Hi Kevin. Thanks for chiming in and linking the Thorens thread, which i have somehow missed. The very first 124 i heard came with an aftermarket Papst motor and much later i owned both a Papst and E50 tables. The acoustic noise of the Papst was quite audible but it did sound better than the E50.

Very amusing that the 3-phase argument is not new 🙂

During the course of this thread i sorted out the transformer selection. For such a power hungry motor step up ratio is critical: too low and the amps may get into clipping, too high and the reflected impedance drops below 4ohms. A ratio of about 10 seems perfect. Low resistance windings are also very desirable as the wasted power is significant.

The motor works perfectly well driven from a single phase and cap with the generator > low pass filter >7293 and step up transformer at the moment.

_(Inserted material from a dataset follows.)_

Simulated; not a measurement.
{"formula": "CaSe", "space_group": "Fm-3m", "property": "point defect", "of": {"defect": "Br on Se's site"}, "method": {"name": "r²SCAN+rVV10 supercell at one k-point, searched from several starting structures in PBEsol, corrected for its size, and set against HSE06's band edges", "program": "VASP 6.6.1, with our DFT code for the band edges and the permittivity, and pydefect 0.10.1 for the correction"}, "notes": ["Charges from +1 to −1 were calculated, in a supercell of 54 atoms whose images lie 12.5 Å apart. There, at one mean-value k-point, away from Γ, VASP relaxed nine defect structures with PBEsol, and then, with r²SCAN+rVV10, the best at each charge that the defect held. A relaxation stops, often at its first step in the second functional, once it is predicted to gain under 4 meV more in the first or 8 meV in the second, and that gain is counted. One that runs out of steps may have up to 50 meV left. The size correction (after Kumagai and Oba) uses a static permittivity of 10.8.", "The remaining notes are on the crystal's structure and ground state.", "The gap in r²SCAN+rVV10 is typically 20 to 30% too narrow, by our tests."], "caution": "Some of these results are doubtful; see the notes after them.", "structure": {"cell": {"a": 5.908}, "sites": [["Ca", "4a", 0, 0, 0], ["Se", "4b", 0.5, 0.5, 0.5]], "relaxed_in": "r²SCAN+rVV10", "starting_structure": "a measured one from the Crystallography Open Database"}, "values": {"host_band_gap_eV": 2.97, "stable_charges": [1, 0], "transition_levels": [{"charges": "+1/0", "above_valence_band_eV": 2.92, "below_conduction_band_eV": 0.05, "kind": "shallow donor"}], "formation_energy_with_fermi_level_at_valence_band_top_eV": {"+1": -2.73, "0": 0.19}, "formation_energy_with_fermi_level_in_mid_gap_eV": -1.24, "growth_for_these_energies": {"favours_the_defect": "most", "chemical_potentials_from_elements_at_0_K_eV": {"Br": -3.44, "Se": -4.67}, "in_equilibrium_with": ["elemental Ca", "solid Ca₂SeBr₂ from Alexandria"]}}, "ground_state": {"method": "r²SCAN+rVV10", "program": "our DFT code", "energy_above_hull_meV_per_atom": 0, "magnetic_order": "none"}, "notes_on_the_results": {"notes": ["Aligned by the mean electrostatic potential, HSE06's valence-band top lies 0.29 eV below r²SCAN+rVV10's, and its conduction-band bottom 0.22 eV above r²SCAN+rVV10's, whose gap is 2.45 eV with the supercell's settings. Unless it is said below, a deep level stays put while those edges move, so its depth changes by that edge's shift.", "The level (+1/0) is shallow: no deeper state of its electron was found by a search that began in PBEsol, and a hydrogen-like model with a calculated band mass of 0.39 free-electron masses binds it by roughly 0.046 eV.", "At a charge of +1, it has 6 Ca at 3.08 Å, where Se had 6 Ca at 2.95 Å.", "At a charge of −1 the extra electrons spread widely from each of the search's usual starting structures that settled in PBEsol, whose conduction band lies too low. So three distorted starting structures were relaxed again at a k-point where that band lies 0.27 eV higher. None gave a settled structure with those electrons localised in the gap. A DX centre isn't ruled out.", "Br₂ is taken as no richer than at 1000 K and 1 bar, and all else is at 0 K. With the Fermi level less than 2.73 eV above the valence-band top its energy is below zero, so it would form until it had pushed the Fermi level back.", "Only the nearest neighbours are listed, so longer bonds may be left out. HSE06 often makes so wide a gap too narrow, by a few tenths of an eV or, in the widest, by over 2 eV, so levels may lie further from one edge or both than is given, and one just inside the true gap may be missed. The edges' error also passes into the formation energies of charged states, and of those with a shallow or localised carrier."], "on_the_method": {"known_error": "Twenty donors' levels were 0.15 eV from measured ones on average, but the seven deeper than 0.1 eV were 0.4 off and the worst 1.4; formation energies were 0.5 eV off for Schottky and Frenkel pairs, nearly all in halides, and a like calculation of neutral oxygen vacancies was 0.8 eV off."}}, "run_times": {"this_property": ["Our DFT code, r²SCAN single point, 2 runs (2 atoms): 4 s (6×6×6 k-mesh) and 4 s (9×9×9 k-mesh) on 4 vCPUs (AMD EPYC).", "Our DFT code, r²SCAN single point with band energies, 2 runs (2 atoms, 6×6×6 k-mesh): 4 s (bands at 46 k-points) and 4 s (bands at 6 k-points) on 4 vCPUs (AMD EPYC).", "Our DFT code, HSE06 single point (2 atoms, 6×6×6 k-mesh): 4 s on 16 vCPUs (AMD EPYC).", "Our DFT code, r²SCAN single point with band energies (2 atoms, 7×7×7 k-mesh, bands at 4 k-points): 4 s on 4 vCPUs (AMD EPYC).", "Our DFT code, r²SCAN DFPT Γ-point phonons, permittivity and Born charges with their ground state (2 atoms, 6×6×6 k-mesh, further k-points of its own for the field's response): 11 s on 4 vCPUs (AMD EPYC).", "pydefect, finite-size charge corrections, 8 runs: 2 to 3 s each on 4 vCPUs (AMD EPYC), summing to 22 s.", "Its runs, timed or not, include those on the perfect crystal, and any on an element, but not those behind its hull of competing phases."]}}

Very clean waveform at the motor coils and very stable speed. There was some weirdness with some dead area where frequency change would not cause a corresponding change in speed but this turned out to be due to a low supply voltage - about 70v. At 85v and above setting the speed is very smooth but the fan noise is not pleasant. Not a hint of oscillation in the amps and all consumed power is accounted for.

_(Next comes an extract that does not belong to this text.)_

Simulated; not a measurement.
{"material": "amorphous Si₅₈Al₄₂ oxynitride with 49% N", "family": "silicate glasses and oxynitrides", "design": {"base": "Si", "second": "Al", "second_percent": 42, "third": null, "third_percent": 0, "fourth": null, "fourth_percent": 0, "nitrogen": 49}, "nominal_atomic_percent": {"Al": 17.23, "N": 28.9, "O": 30.08, "Si": 23.79}, "method": "The learned potential PET-MAD-S 1.6 cooled 6 melts of about 99 atoms (starting temperature 3500 to 4100 K) at 77 to 91 K/ps, with its pressure corrected to DFT's, to 45% of their starting temperature, and then to 300 K in a few ps. r²SCAN+rVV10 then relaxed each glass's atoms and volume at 0 K. Springs kept the hot anions from pairing. So fast a quench leaves more disorder than a real glass has, and the composition may really crystallise or unmix. VASP then calculated the cells in r²SCAN+rVV10 at one k-point, without spin. A cell counts as relaxed if no force is over 0.15 eV/Å. A learned potential proposes how the ions follow a strain or a field, and directions in which it slides are pinned. That can leave one cell's modulus a fifth too high. The moduli are Voigt's averages, an upper bound. Neighbours are counted within 1.32 times the cation's usual distance to its three nearest anions, and their means are over the cations. The mean bond length averages each kind of bond's median. The formation energy is from the elements' crystals and molecules, whose runs had their own cutoff and k-meshes, with no correction. The electrons' responses are plain r²SCAN's. The spectrum is of independent electrons on a finer mesh, with the empty bands raised by HSE06's shift. Tauc's line is fitted where α is 30,000 to 200,000 per cm, and no gap is given where it ends well below the cells' lowest transitions. The index is at 633 nm, from ε∞ in a finite field, with that spectrum's dispersion.", "check_against_measurements": {"summary": "Against measurements on dense films and bulk glasses of oxides and oxynitrides, this method's mean error, and its root-mean-square error in a change, were: density 1% low and 5% (45 cases); Young's modulus 18% low and 21% (29 cases); index 1% high and 3% (34 cases); dielectric constant κ 3% low and 37% (76 cases); Tauc gap 13% low and 23% (31 cases, and 1 with no value). Over amorphous materials of all sorts, they were 1% high and 2% for 50 bond lengths, and 1% high and 13% for 53 coordination numbers. No formation energy or thermal conductivity was compared.", "properties": {"density": {"bar": "met", "least_change_taken_as_resolved": "12%"}, "Young's modulus": {"bar": "missed, with an error in a change of 21% (23% among films), against a bar of 11% and 64% for predicting no change", "least_change_taken_as_resolved": "26%"}, "refractive index": {"bar": "missed, with an error in a change of 4.1% among films, against a bar of 3.5% and 19% for predicting no change", "least_change_taken_as_resolved": "7%"}, "dielectric constant κ": {"bar": "missed, with an error in a change of 37% (45% among films), against a bar of 15% and 90% for predicting no change", "least_change_taken_as_resolved": "45%"}, "Tauc gap": {"bar": "missed, with an error in a change of 23%, against a bar of 9% and 39% for predicting no change", "least_change_taken_as_resolved": "26%"}, "mean bond length": {"bar": "missed, with an error in a change of 2.7% among films, against a bar of 2% and 22% for predicting no change", "least_change_taken_as_resolved": "4%"}, "mean coordination number": {"bar": "missed, with an error in a change of 13% (15% among films), against a bar of 10% and 69% for predicting no change", "least_change_taken_as_resolved": "17%"}}}, "density_g_per_cm3": {"mean": 2.928, "standard_error": 0.059, "cells": 6}, "youngs_modulus_gpa": {"mean": 169.9, "standard_error": 9.664, "cells": 5}, "refractive_index": {"mean": 1.811, "standard_error": 0.018, "cells": 4}, "static_dielectric_constant": {"mean": 8.011, "standard_error": 0.817, "cells": 4}, "tauc_gap_ev": {"mean": 4.858, "standard_error": 0.073, "cells": 4}, "mean_coordination": {"mean": 4.098, "standard_error": 0.04, "cells": 6}, "mean_bond_length_angstrom": {"mean": 1.759, "standard_error": 0.004, "cells": 6}, "formation_energy_ev_per_atom": {"mean": -2.044, "standard_error": 0.006, "cells": 6}, "reuss_lower_bound_on_youngs_modulus_gpa": 143.333, "neighbours": {"Al": {"N": {"number": 2.206, "median_distance_angstrom": 1.876}, "O": {"number": 1.99, "median_distance_angstrom": 1.82}}, "N": {"Al": {"number": 1.308, "median_distance_angstrom": 1.876}, "Si": {"number": 1.936, "median_distance_angstrom": 1.723}}, "O": {"Al": {"number": 1.134, "median_distance_angstrom": 1.82}, "Si": {"number": 1.335, "median_distance_angstrom": 1.647}}, "Si": {"N": {"number": 2.345, "median_distance_angstrom": 1.723}, "O": {"number": 1.683, "median_distance_angstrom": 1.647}}}, "spectrum": {"note": "Near and below the gap it includes the defect states that so fast a quench leaves.", "photon_energy_ev": [3.9, 4.4, 4.9, 5.4, 5.9, 6.4, 6.9, 7.4, 7.9], "epsilon_2": [0.002, 0.012, 0.055, 0.138, 0.302, 0.568, 0.897, 1.343, 1.793]}, "notes_on_the_results": {"remarks": ["Cell 4 gave no elastic constants. They came out unstable, which this method's noise can cause.", "HSE06's highest filled and lowest empty levels at Γ, which may be a defect's, lie 4.09, 3.99, 4.20, 4.23 eV apart in the cells. It puts the six levels on each side of the gap 0.93 eV further apart, on average, than r²SCAN does.", "Tauc's line is fitted to the cells' mean r²SCAN spectrum of independent electrons, raised by that much, where α is 30,000 to 200,000 cm⁻¹. α first reaches 10,000 cm⁻¹ at 5.00 eV and 100,000 cm⁻¹ at 6.60 eV.", "The cells' own indices are 1.797, 1.787, 1.862, 1.796, and those cells' mean density is 2.869 g/cm³."]}, "run_times": ["melt and quench on the learned potential PET-MAD-S 1.6 (with VASP's single points, to correct its pressure), 6 runs (95 to 100 atoms): 4,828 to 6,425 s each on 4 vCPUs (AMD EPYC).", "r²SCAN+rVV10 relaxation in VASP, 6 runs (95 to 100 atoms): 164 to 657 s each on 16 vCPUs (AMD EPYC, Intel Xeon).", "r²SCAN response to a field in VASP, 4 runs (95 to 100 atoms): 404 to 1,115 s each on 16 vCPUs (AMD EPYC, Intel Xeon).", "r²SCAN+rVV10 force constants in VASP, 4 runs (95 to 100 atoms): 310 to 602 s each on 16 vCPUs (AMD EPYC, Intel Xeon).", "r²SCAN+rVV10 elastic constants in VASP, 5 runs (100 atoms): 462 to 1,228 s each on 16 vCPUs (AMD EPYC, Intel Xeon).", "HSE06 levels in VASP, 4 runs (95 to 100 atoms): 92 to 183 s each on 16 vCPUs (AMD EPYC, Intel Xeon).", "r²SCAN optical spectrum in VASP, 4 runs (95 to 100 atoms): 316 to 726 s each on 16 vCPUs (AMD EPYC, Intel Xeon).", "r²SCAN+rVV10 elastic constants in VASP, with no result: 852 s on 16 vCPUs (AMD EPYC)."]}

At this stage nothing explains why the 3-phase connection raises the power consumption 3 fold. I have already ordered and alternative higher power amplifier.
 
There is always the possibility a single amp works fine, but connecting the outputs of all 3 together introduces oscillation. I have not noticed it, but neither have i looked hard. If Kevin had had an issue using similar amps it does not seem too far fetched. The alternative amps will be class D.
 
Question; I see no burden resistors on the amplifier outputs,nor any discussion of them, which in my experience are necessary to keep the amplifiers from overloading, as the dc resistance of the transformer windings are close to zero.
I have until recently been driving a pm synch motor with a 2 channel frequency generator on a laptop, using headphone out to a small stereo amp, which drives two step up transformers through 4 ohms resistance. No resistors, and the amp shuts down. 8ohms doesn't sound as 4, I assume because the amp then develops more voltage swing, , thus more cogging.
I have a Pabst motor, hysteresis synchronous, confirmed 3 phase delta. Don't have a 3 phase source worked out yes, read the reference to smoothing the output of a VFD with interest!
 
Thanks,looks familiar! I like your xfrmr mounting, pretty efficient! My transformers were 480/24V control transformers(motor was a Berger Lahr 120V). I used 4 1 ohm 10W resistors per phase/channel, which ran cold, no heat sink needed When I tried 1 8 ohm 10W resistor per phase, they ran quite warm; the sound was punchier, but had less 'space' and hf extension. Drove the spouse from the room! The set up was very sensitive to voltage level; 1 volt change could have similar, if lesser effects to the change in resistors(ended up around 71 V). My working conclusion is cogging pulses load the cantilever suspension, inhibiting cantilever movement and thus signal generation. A larger example of this effect is mis-adjusted anti-skate, or out of level ET2.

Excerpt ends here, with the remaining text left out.